### Task statement
Give back the listing underneath, unchanged and complete.

### Raw data
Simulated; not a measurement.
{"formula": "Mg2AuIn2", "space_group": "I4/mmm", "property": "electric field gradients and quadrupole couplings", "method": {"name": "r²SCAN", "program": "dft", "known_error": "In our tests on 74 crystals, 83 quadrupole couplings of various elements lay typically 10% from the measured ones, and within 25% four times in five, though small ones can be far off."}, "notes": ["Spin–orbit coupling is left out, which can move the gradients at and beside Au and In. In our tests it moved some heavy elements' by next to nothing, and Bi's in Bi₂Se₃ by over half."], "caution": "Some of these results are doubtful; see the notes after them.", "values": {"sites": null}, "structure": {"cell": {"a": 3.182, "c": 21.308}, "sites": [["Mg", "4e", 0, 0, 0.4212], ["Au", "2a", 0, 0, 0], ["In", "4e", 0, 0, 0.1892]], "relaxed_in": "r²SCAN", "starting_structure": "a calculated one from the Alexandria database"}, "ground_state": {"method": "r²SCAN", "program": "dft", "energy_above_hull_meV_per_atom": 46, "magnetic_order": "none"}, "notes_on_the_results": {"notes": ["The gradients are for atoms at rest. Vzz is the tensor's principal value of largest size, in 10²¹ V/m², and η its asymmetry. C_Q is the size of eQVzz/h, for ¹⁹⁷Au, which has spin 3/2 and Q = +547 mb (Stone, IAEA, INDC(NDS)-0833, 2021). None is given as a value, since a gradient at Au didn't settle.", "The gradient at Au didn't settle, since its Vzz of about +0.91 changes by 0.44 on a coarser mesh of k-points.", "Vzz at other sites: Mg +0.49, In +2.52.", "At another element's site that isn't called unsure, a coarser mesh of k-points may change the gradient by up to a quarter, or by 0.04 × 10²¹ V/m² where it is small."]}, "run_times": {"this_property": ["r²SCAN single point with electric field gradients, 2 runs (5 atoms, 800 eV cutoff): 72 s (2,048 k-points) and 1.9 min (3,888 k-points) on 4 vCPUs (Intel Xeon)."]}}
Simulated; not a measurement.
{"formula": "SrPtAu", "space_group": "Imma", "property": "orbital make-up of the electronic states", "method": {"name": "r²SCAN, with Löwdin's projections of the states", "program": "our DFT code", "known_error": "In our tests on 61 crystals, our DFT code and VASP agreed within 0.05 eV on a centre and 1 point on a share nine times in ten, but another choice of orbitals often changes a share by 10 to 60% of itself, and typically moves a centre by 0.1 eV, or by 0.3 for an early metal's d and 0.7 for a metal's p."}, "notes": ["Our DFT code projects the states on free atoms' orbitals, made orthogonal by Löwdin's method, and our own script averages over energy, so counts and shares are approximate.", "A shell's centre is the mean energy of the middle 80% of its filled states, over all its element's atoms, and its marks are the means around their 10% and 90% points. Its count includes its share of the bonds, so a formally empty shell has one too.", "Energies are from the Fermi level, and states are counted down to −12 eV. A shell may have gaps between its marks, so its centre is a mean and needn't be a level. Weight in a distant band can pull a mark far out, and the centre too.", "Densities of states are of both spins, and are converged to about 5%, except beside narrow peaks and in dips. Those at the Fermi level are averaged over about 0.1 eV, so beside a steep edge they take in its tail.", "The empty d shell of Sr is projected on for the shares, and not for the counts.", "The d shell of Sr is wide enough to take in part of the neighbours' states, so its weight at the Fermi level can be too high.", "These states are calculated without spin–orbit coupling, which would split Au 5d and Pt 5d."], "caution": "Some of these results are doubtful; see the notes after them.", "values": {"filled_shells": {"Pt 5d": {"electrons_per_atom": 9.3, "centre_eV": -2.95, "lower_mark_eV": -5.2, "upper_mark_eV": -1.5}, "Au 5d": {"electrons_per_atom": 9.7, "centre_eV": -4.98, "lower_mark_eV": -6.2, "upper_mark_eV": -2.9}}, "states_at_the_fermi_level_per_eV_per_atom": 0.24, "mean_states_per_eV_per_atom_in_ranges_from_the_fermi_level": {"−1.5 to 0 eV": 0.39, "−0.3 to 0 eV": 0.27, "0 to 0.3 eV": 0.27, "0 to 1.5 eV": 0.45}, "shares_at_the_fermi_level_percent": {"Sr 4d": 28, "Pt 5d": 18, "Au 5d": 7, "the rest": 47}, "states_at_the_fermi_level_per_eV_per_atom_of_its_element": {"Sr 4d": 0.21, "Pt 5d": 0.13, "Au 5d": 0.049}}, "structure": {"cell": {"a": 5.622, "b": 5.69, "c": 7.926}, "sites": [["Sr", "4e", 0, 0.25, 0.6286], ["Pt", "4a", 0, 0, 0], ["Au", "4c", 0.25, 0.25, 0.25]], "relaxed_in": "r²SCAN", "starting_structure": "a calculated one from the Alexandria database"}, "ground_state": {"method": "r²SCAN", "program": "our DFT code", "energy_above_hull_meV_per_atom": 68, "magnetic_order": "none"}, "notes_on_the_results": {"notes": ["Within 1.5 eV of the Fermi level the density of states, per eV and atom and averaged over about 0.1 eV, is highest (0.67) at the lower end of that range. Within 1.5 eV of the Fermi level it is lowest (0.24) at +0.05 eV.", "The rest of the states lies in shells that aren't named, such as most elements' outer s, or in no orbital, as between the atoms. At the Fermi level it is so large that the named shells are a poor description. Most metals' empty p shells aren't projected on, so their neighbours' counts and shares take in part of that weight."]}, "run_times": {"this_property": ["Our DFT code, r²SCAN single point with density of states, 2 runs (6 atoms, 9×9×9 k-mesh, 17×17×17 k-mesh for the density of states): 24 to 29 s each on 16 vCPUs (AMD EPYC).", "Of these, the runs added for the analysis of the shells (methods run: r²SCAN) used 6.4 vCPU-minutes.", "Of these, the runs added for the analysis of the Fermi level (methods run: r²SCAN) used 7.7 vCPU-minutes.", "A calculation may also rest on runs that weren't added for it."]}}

### Output of the task
Simulated; not a measurement.
{"formula": "Mg2AuIn2", "space_group": "I4/mmm", "property": "electric field gradients and quadrupole couplings", "method": {"name": "r²SCAN", "program": "dft", "known_error": "In our tests on 74 crystals, 83 quadrupole couplings of various elements lay typically 10% from the measured ones, and within 25% four times in five, though small ones can be far off."}, "notes": ["Spin–orbit coupling is left out, which can move the gradients at and beside Au and In. In our tests it moved some heavy elements' by next to nothing, and Bi's in Bi₂Se₃ by over half."], "caution": "Some of these results are doubtful; see the notes after them.", "values": {"sites": null}, "structure": {"cell": {"a": 3.182, "c": 21.308}, "sites": [["Mg", "4e", 0, 0, 0.4212], ["Au", "2a", 0, 0, 0], ["In", "4e", 0, 0, 0.1892]], "relaxed_in": "r²SCAN", "starting_structure": "a calculated one from the Alexandria database"}, "ground_state": {"method": "r²SCAN", "program": "dft", "energy_above_hull_meV_per_atom": 46, "magnetic_order": "none"}, "notes_on_the_results": {"notes": ["The gradients are for atoms at rest. Vzz is the tensor's principal value of largest size, in 10²¹ V/m², and η its asymmetry. C_Q is the size of eQVzz/h, for ¹⁹⁷Au, which has spin 3/2 and Q = +547 mb (Stone, IAEA, INDC(NDS)-0833, 2021). None is given as a value, since a gradient at Au didn't settle.", "The gradient at Au didn't settle, since its Vzz of about +0.91 changes by 0.44 on a coarser mesh of k-points.", "Vzz at other sites: Mg +0.49, In +2.52.", "At another element's site that isn't called unsure, a coarser mesh of k-points may change the gradient by up to a quarter, or by 0.04 × 10²¹ V/m² where it is small."]}, "run_times": {"this_property": ["r²SCAN single point with electric field gradients, 2 runs (5 atoms, 800 eV cutoff): 72 s (2,048 k-points) and 1.9 min (3,888 k-points) on 4 vCPUs (Intel Xeon)."]}}
Simulated; not a measurement.
{"formula": "SrPtAu", "space_group": "Imma", "property": "orbital make-up of the electronic states", "method": {"name": "r²SCAN, with Löwdin's projections of the states", "program": "our DFT code", "known_error": "In our tests on 61 crystals, our DFT code and VASP agreed within 0.05 eV on a centre and 1 point on a share nine times in ten, but another choice of orbitals often changes a share by 10 to 60% of itself, and typically moves a centre by 0.1 eV, or by 0.3 for an early metal's d and 0.7 for a metal's p."}, "notes": ["Our DFT code projects the states on free atoms' orbitals, made orthogonal by Löwdin's method, and our own script averages over energy, so counts and shares are approximate.", "A shell's centre is the mean energy of the middle 80% of its filled states, over all its element's atoms, and its marks are the means around their 10% and 90% points. Its count includes its share of the bonds, so a formally empty shell has one too.", "Energies are from the Fermi level, and states are counted down to −12 eV. A shell may have gaps between its marks, so its centre is a mean and needn't be a level. Weight in a distant band can pull a mark far out, and the centre too.", "Densities of states are of both spins, and are converged to about 5%, except beside narrow peaks and in dips. Those at the Fermi level are averaged over about 0.1 eV, so beside a steep edge they take in its tail.", "The empty d shell of Sr is projected on for the shares, and not for the counts.", "The d shell of Sr is wide enough to take in part of the neighbours' states, so its weight at the Fermi level can be too high.", "These states are calculated without spin–orbit coupling, which would split Au 5d and Pt 5d."], "caution": "Some of these results are doubtful; see the notes after them.", "values": {"filled_shells": {"Pt 5d": {"electrons_per_atom": 9.3, "centre_eV": -2.95, "lower_mark_eV": -5.2, "upper_mark_eV": -1.5}, "Au 5d": {"electrons_per_atom": 9.7, "centre_eV": -4.98, "lower_mark_eV": -6.2, "upper_mark_eV": -2.9}}, "states_at_the_fermi_level_per_eV_per_atom": 0.24, "mean_states_per_eV_per_atom_in_ranges_from_the_fermi_level": {"−1.5 to 0 eV": 0.39, "−0.3 to 0 eV": 0.27, "0 to 0.3 eV": 0.27, "0 to 1.5 eV": 0.45}, "shares_at_the_fermi_level_percent": {"Sr 4d": 28, "Pt 5d": 18, "Au 5d": 7, "the rest": 47}, "states_at_the_fermi_level_per_eV_per_atom_of_its_element": {"Sr 4d": 0.21, "Pt 5d": 0.13, "Au 5d": 0.049}}, "structure": {"cell": {"a": 5.622, "b": 5.69, "c": 7.926}, "sites": [["Sr", "4e", 0, 0.25, 0.6286], ["Pt", "4a", 0, 0, 0], ["Au", "4c", 0.25, 0.25, 0.25]], "relaxed_in": "r²SCAN", "starting_structure": "a calculated one from the Alexandria database"}, "ground_state": {"method": "r²SCAN", "program": "our DFT code", "energy_above_hull_meV_per_atom": 68, "magnetic_order": "none"}, "notes_on_the_results": {"notes": ["Within 1.5 eV of the Fermi level the density of states, per eV and atom and averaged over about 0.1 eV, is highest (0.67) at the lower end of that range. Within 1.5 eV of the Fermi level it is lowest (0.24) at +0.05 eV.", "The rest of the states lies in shells that aren't named, such as most elements' outer s, or in no orbital, as between the atoms. At the Fermi level it is so large that the named shells are a poor description. Most metals' empty p shells aren't projected on, so their neighbours' counts and shares take in part of that weight."]}, "run_times": {"this_property": ["Our DFT code, r²SCAN single point with density of states, 2 runs (6 atoms, 9×9×9 k-mesh, 17×17×17 k-mesh for the density of states): 24 to 29 s each on 16 vCPUs (AMD EPYC).", "Of these, the runs added for the analysis of the shells (methods run: r²SCAN) used 6.4 vCPU-minutes.", "Of these, the runs added for the analysis of the Fermi level (methods run: r²SCAN) used 7.7 vCPU-minutes.", "A calculation may also rest on runs that weren't added for it."]}}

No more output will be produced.